Barry is correct...lowering rear end is real simple...just get rid of the bump that was spot welded to rear body.....see my web site for photos of process....<> & go to garage page......front end is even simplier...replace rubber beam w/complete chrome beam...tilt steering assembly just a bit (.004") using shims so the shaft doesn't bind on body....voila!!! real rubber bumper suspension with no good long weekend!!!
Tony barnhill

Excellent website Tony,

I finally got round to looking under my car last night, and found that the track rod arms ARE installed into the top of the steering arms. I guess they could be shimmed upwards to reduce bump steer but to be honest the arms don't look out of parallel enough to create a huge amount of bump steer. What using lower springs does do is to lower the front end roll centre which is bad news. So I agree with Tony, a chrome bumber cross member is the best way to go on the front. How are you doing with your front suspension mods Tony? Can you really just bolt up a chrome bumber cross member and shim the rack so it doen't foul? From peering under my car it looks like the rack would then miss the hole in the engine mounting point.

Philip Shingler

The cb crossmember combo with the rb steering rack will interfere with the motormount on the steering side. In my car I built new mounts for a 300zx engine, however it looks like the existing mount could be modified to clear the steering shaft in its new higher position. I don't know how the rb steering rack could be mounted on the cb xmember without substantial modification.
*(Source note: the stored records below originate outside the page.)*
Estimates for ideal, clean interfaces

* Pm-3m SrTl(111) on P63/mmc Tc(0001): ML-predicted r²SCAN+rVV10 work of separation 2.3 J/m²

Calculated results with some random noise added

HfO2 (space group Pca21), Mg on Hf's site next to N on O's site; approximate HSE06; pair binding energy for Mg<sub>Hf</sub><sup>-1</sup> + N<sub>O</sub><sup>+3</sup> -> (Mg<sub>Hf</sub>-N<sub>O</sub>)<sup>+2</sup> (isolated defects minus complex) 3.41 eV
corundum (alumina), Ca–Cl defect pair (Ca<sub>Al</sub>–Cl<sub>O</sub>); approximate HSE06; (+2/+1) level relative to the valence band maximum 0.23 eV
alpha-quartz silica (space group P3<sub>2</sub>21, trigonal), Ga–Li defect pair (Ga<sub>Si</sub>–Li<sub>i</sub>); approximate HSE06 (remark: Ga_Si–Li_i can rearrange into a lower defect); pair binding energy for p-type limit, E<sub>F</sub> = E<sub>v</sub> (isolated defects minus complex) 0.31 eV
alpha-gallium nitride, Al–O defect pair (Al<sub>Ga</sub>–O<sub>N</sub>); approximate HSE06; pair binding energy for neutral defects (isolated defects minus complex) 0.15 eV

Rough figures, taken from calculations and perturbed at random.

The approximate DFT-HSE06 prediction for the migration energy along [0 0 1] of interstitial Be diffusion in zircon-type ZrSiO4 (I41/amd, no. 141, doubly positive) is about 0.60 eV.
With the approximate DFT-r2SCAN functional, the segregation energy at the most favorable site for Ta-doped Pt at 500 K works out to about -0.11 eV.
System: the YSi/GaSb (100) contact (remark: this method failed a lab check: a barrier's change between two contacts on one III–V crystal; this method failed a lab check: a barrier's change between two nitrides or other such compounds on Si or Ge); functional: approximate r2SCAN with HSE06 band edges; n-type Schottky barrier: 0.5 eV.
For a system consisting of a N–S defect pair (N_{C}–S_{C}) in 4H-silicon carbide (P63mc, no. 186), the approximate DFT-r2SCAN binding energy E_b (energy released on pairing) for N_{C}⁺ + S_{C}⁺ ⇌ (N_{C}–S_{C})²⁺ is about -0.60 eV.
Method: approximate DFT-r2SCAN; property: upper bound to the energy barrier for migration in three dimensions; structure: diffusion of the Cl_{O}-V_{O} complex in rutile tin dioxide (P42/mnm, no. 136, singly positive) (remark: The lowest form has the vacancy as far from the guest as the definition allows, so they may repel, and be kept together only by the definition); value: 3.92 eV.
Machine-learning estimates, not calculations

{"compound": "hexagonal MoC(10-10) covered by orthorhombic Nb3B4(001)", "method": "ML-predicted r²SCAN+rVV10", "interfacial work of separation [J m⁻²]": 5.2}
{"compound": "orthorhombic Mo2C(010) covered by monoclinic TaSb2(10-1)", "method": "ML-predicted r²SCAN+rVV10", "interfacial work of separation [J m⁻²]": 2.4}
Rough figures, taken from calculations and perturbed at random

crystal; space group; case; method; remark; result
α-quartz silica; P3221, #154; C-for-O substitution complexed with a C-for-Si substitution; approximate HSE; -; Eb (isolated defects minus complex) for C_O[1+] + C_Si[0] -> (C_O-C_Si)[1+] 4.48 eV
β-silicon nitride; -; Al-for-Si substitution complexed with a N monovacancy; approximate HSE; -; Eb (isolated defects minus complex) for Fermi level at the conduction band minimum -1.29 eV
wurtzite AlN; P63mc; Y on Al's site next to a vacancy of Al; approximate HSE; Y_Al–v_Al can rearrange into a lower defect; E(3−/2−) - E_VBM 2.58 eV
germanium; -; S-vacancy complex; approximate HSE; -; Eb (isolated defects minus complex) for S_Ge[0] + V_Ge[2−] -> (S_Ge-V_Ge)[2−] 2.18 eV
ZnSe; F-43m; In migration by the vacancy mechanism, zinc-blende, on Zn's site, paired with a vacancy of Zn, charge -1; approximate r²SCAN; -; migration barrier in all three dimensions 1.73 eV
monoclinic ordered Hf0.5Zr0.5O2; Pc, #7; La-for-Zr substitution complexed with a N-for-O substitution, long-range-ordered alloy; approximate HSE; -; Eb (isolated defects minus complex) for neutral pair from neutral constituents 1.91 eV
gallium phosphide; -; Mg-for-Ga substitution complexed with a P monovacancy; approximate HSE; v_P can rearrange into a lower defect; Eb (isolated defects minus complex) for Mg_Ga[1−] + V_P[3+] -> (Mg_Ga-V_P)[2+] 1.9 eV
zircon (ZrSiO4); -; N-for-O substitution complexed with an Y-for-Zr substitution; approximate HSE; -; Eb (isolated defects minus complex) for N_O[1−] + Y_Zr[1−] -> (N_O-Y_Zr)[2−] -0.69 eV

Rough figures, taken from calculations and perturbed at random

HfO2 in Pca21, Zr_Hf substitutional defect with the Al_Hf substitutional defect as its nearest neighbour by approximate HSE06 (remark: the host may rearrange around Al_Hf–Zr_Hf(+2); the host may rearrange around Al_Hf(+1)) -> equilibrium binding energy at the host's own trapped hole's level 0.2 eV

Estimates for ideal, clean interfaces

When Cu(100)/HfW2(111) is calculated with ML-predicted r2SCAN+rVV10, the W_sep is 4.16 J m⁻².
When Ta4N5(001)/Ag2BaGeS4(001) is calculated with ML-predicted r2SCAN+rVV10 (remark: this method failed a lab check: work of separation), the W_sep is 1.19 J m⁻².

Surrogate-model predictions

P63/mmc Hf(0001) on P63mc GaN(0001)A by estimated r²SCAN+rVV10 (remark: this method failed a lab check: work of separation) -> W_sep 4.7 J/m2
hexagonal ZrB₂ (0001)/tetragonal Hf₂Si (211) interface by estimated r²SCAN+rVV10 -> W_sep 5 J/m2
cubic LuS (100)/hexagonal NbN (101̄2) interface by estimated r²SCAN+rVV10 -> W_sep 2.9 J/m2
orthorhombic Pt₂Ge₃ (100)/cubic NbRuSb (110) interface by estimated r²SCAN+rVV10 (remark: this method failed a lab check: work of separation) -> W_sep 2.9 J/m2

However they are worded, all statements below give machine-learned estimates of the named method's results, not calculations or measurements. Some random noise has been added.

Based on ML-r2SCAN, the interface segregation energy (lowest-energy interface site minus semiconductor bulk site) for the Zn_Si substitutional defect located at the Si(111)/Zr5Ge3 (Mn5Si3 type) boundary (remark: an idealized interface) is estimated at about -1.4 eV.
In this work, the bulk-to-interface segregation energy for an interstitial C atom sitting between the Gd3Si5 film and the SiGe(110) surface (remark: an idealized interface) at the ML-r2SCAN level is -3.28 eV.
Evaluating the interfacial dopant segregation energy for a substitutional In atom located at the SiGe(001)/amorphous SrO boundary (remark: an idealized interface; a learned potential made the glass) with ML-r2SCAN gives -0.3 eV.
System: the Fe interstitial at the interface of Sb on Ge(001) (remark: an idealized interface); functional: ML-r2SCAN; segregation energy (best interface site versus semiconductor bulk, negative values favour pile-up): -1.7 eV.
For the Pd-on-Si substitution adjacent to the Cl_i defect in silicon (remark: all defects neutral), the pairwise binding energy expected from ML-HSE06 is 1.74 eV.
For the product of an extra Hf atom between lattice sites falling into the Ga vacancy in GaP, ML-HSE06 gives the pair binding energy (neutral charge states, negative if unbound) as about 5.5 eV.
At the ML-r2SCAN level, the relaxed work of adhesion for a film of Ag(111) on rock salt-type SrO(001) with 8.3e14 atoms/cm² of Cl at the interface (remark: not checked against measurements) is 0.8 J/m².
Method: ML-HSE06; property: pairwise binding energy; structure: germanium with one Cr atom in an interstitial position sitting right next to P occupying one Ge site (remark: all defects neutral); value: 0.8 eV.
Rough figures, taken from calculations and perturbed at random.

Entry for a nearest-neighbor Sn_{In}–Si_{Ga} pair in CuAu-I ordered InGaAs2 (alloy in an ordered configuration): approximate HSE06 hybrid DFT binding energy (positive means attraction) for n-type limit, E_F = E_c = about -0.12 eV.
Based on approximate HSE06 hybrid DFT, the binding energy (positive means attraction) for C_{N}⁻ + Ga_{i}³⁺ → (C_{N}–Ga_{i})²⁺ for a nearest-neighbor Ga_{i}–C_{N} pair in wurtzite gallium nitride is estimated at about 2.37 eV.
We report the approximate HSE06 hybrid DFT binding energy (positive means attraction) for Si_{B}⁺ + V_{N}⁰ → (Si_{B}–V_{N})⁺ for Si on B's site next to a vacancy of N in h-BN (P63/mmc) as 2.9 eV.
[approximate HSE06 hybrid DFT] The binding energy (positive means attraction) for Ba_{Hf}²⁻ + W_{Hf}²⁺ → (Ba_{Hf}–W_{Hf})⁰ for Ba on Hf's site next to W on Hf's site in monoclinic HfO2 (P21/c) is about 1.3 eV.
Density functional theory with approximate HSE06 hybrid DFT puts the binding energy (positive means attraction) for S_{N}⁺ + V_{B}⁻ → (S_{N}–V_{B})⁰ for a nearest-neighbor V_{B}–S_{N} pair in c-boron nitride (remark: S_N–v_B(0) has rearranged away from the named sites) at about 4.12 eV.
For a nearest-neighbor C_{O}–Al_{Si} pair in alpha-quartz silica (remark: Al_Si–C_O(0) has rearranged away from the named sites), the binding energy (positive means attraction) for Al_{Si}⁻ + C_{O}⁺ → (Al_{Si}–C_{O})⁰ at the approximate HSE06 hybrid DFT level of theory is 1.77 eV.
The table lists the approximate PBE0 binding energy (positive means attraction) for Zr_{Sc}⁺ + H_{i}⁺ → (Zr_{Sc}–H_{i})²⁺ for Zr on Sc's site next to interstitial H in cubic Sc2O3 (Ia-3) as -0.4 eV.
Modelling F on O's site next to Si on Hf's site in monoclinic HfO2 (P21/c) (remark: some electrons of Si_Hf(-2) may be the host's own) with approximate HSE06 hybrid DFT, one finds that the binding energy (positive means attraction) for n-type limit, E_F = E_c is about 0.25 eV.
The approximate HSE06 hybrid DFT prediction for the binding energy (positive means attraction) for V_{Zn}²⁻ + V_{Zn}⁻ → (V_{Zn}–V_{Zn})³⁻ of a nearest-neighbor V_{Zn}–V_{Zn} pair in zinc-blende ZnS (F-43m) (remark: v_Zn–v_Zn can rearrange into a lower defect) is 0.0 eV.
Estimated binding energy (positive means attraction) for Li_{Ga}⁰ + O_{N}⁺ → (Li_{Ga}–O_{N})⁺ for a nearest-neighbor O_{N}–Li_{Ga} pair in wurtzite gallium nitride (approximate HSE06 hybrid DFT): 0.65 eV.
Approximate HSE06 hybrid DFT puts the binding energy (positive means attraction) for Ca_{Hf}⁰ + Sr_{Hf}²⁻ → (Ca_{Hf}–Sr_{Hf})²⁻ for Ca on Hf's site next to Sr on Hf's site in monoclinic HfO2 (P21/c) (remark: the host may rearrange around Ca_Hf–Sr_Hf(-2); the host may rearrange around Ca_Hf(0)) at 1.46 eV.
Our approximate HSE06 hybrid DFT estimate of the binding energy (positive means attraction) for p-type limit, E_F = E_v for a nearest-neighbor S_{Si}–Pt_{Si} pair in diamond cubic silicon (Fd-3m) is about 1.5 eV.
Approximate PBE0 | a nearest-neighbor N_{O}–F_{O} pair in cubic yttria | binding energy (positive means attraction) for F_{O}⁺ + N_{O}²⁺ → (F_{O}–N_{O})³⁺ | about -0.36 eV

I put 5/8" box tubing on top of the cb steering rack mounts which allowed the rack to be mounted farther forward to accomadate the longer steering shaft. The mounts slope downward so that just extending the mounts forward also lowers the position of the steering rack in relation to the suspension. The 5/8" tube while extending the mounts forward also raises the mount back up to original cb height so the tie rods are parallel to to the A arms.
Barry Parkinson

Phillip/Barry.....I bolted the chrome beam under the car & then mounted a rubber was binding against the top of the motor mount where the pinion shaft went through & was too high for the opening in the firewall...I loosened the rack & started tilting it until I found the center of the hole in the firewall (where it aligned w/column..oh, I'm using a '67 column in my '77 body so have modified hole in firewall to take mounting points for '67 column)....stuck some temporary shims under rack & checked clearance inside motor problem there either....measured the angle of offset & took rack to machine shop to have them machine back side of mounting points to fit that angle...suppose I could have used the shims indefinitely but machine shop (they're having fun w/my car...right now, they're trying to figure out how to mount TF hub caps on Nissan 200SX wheels!!) isn't that expensive & it is more permanent.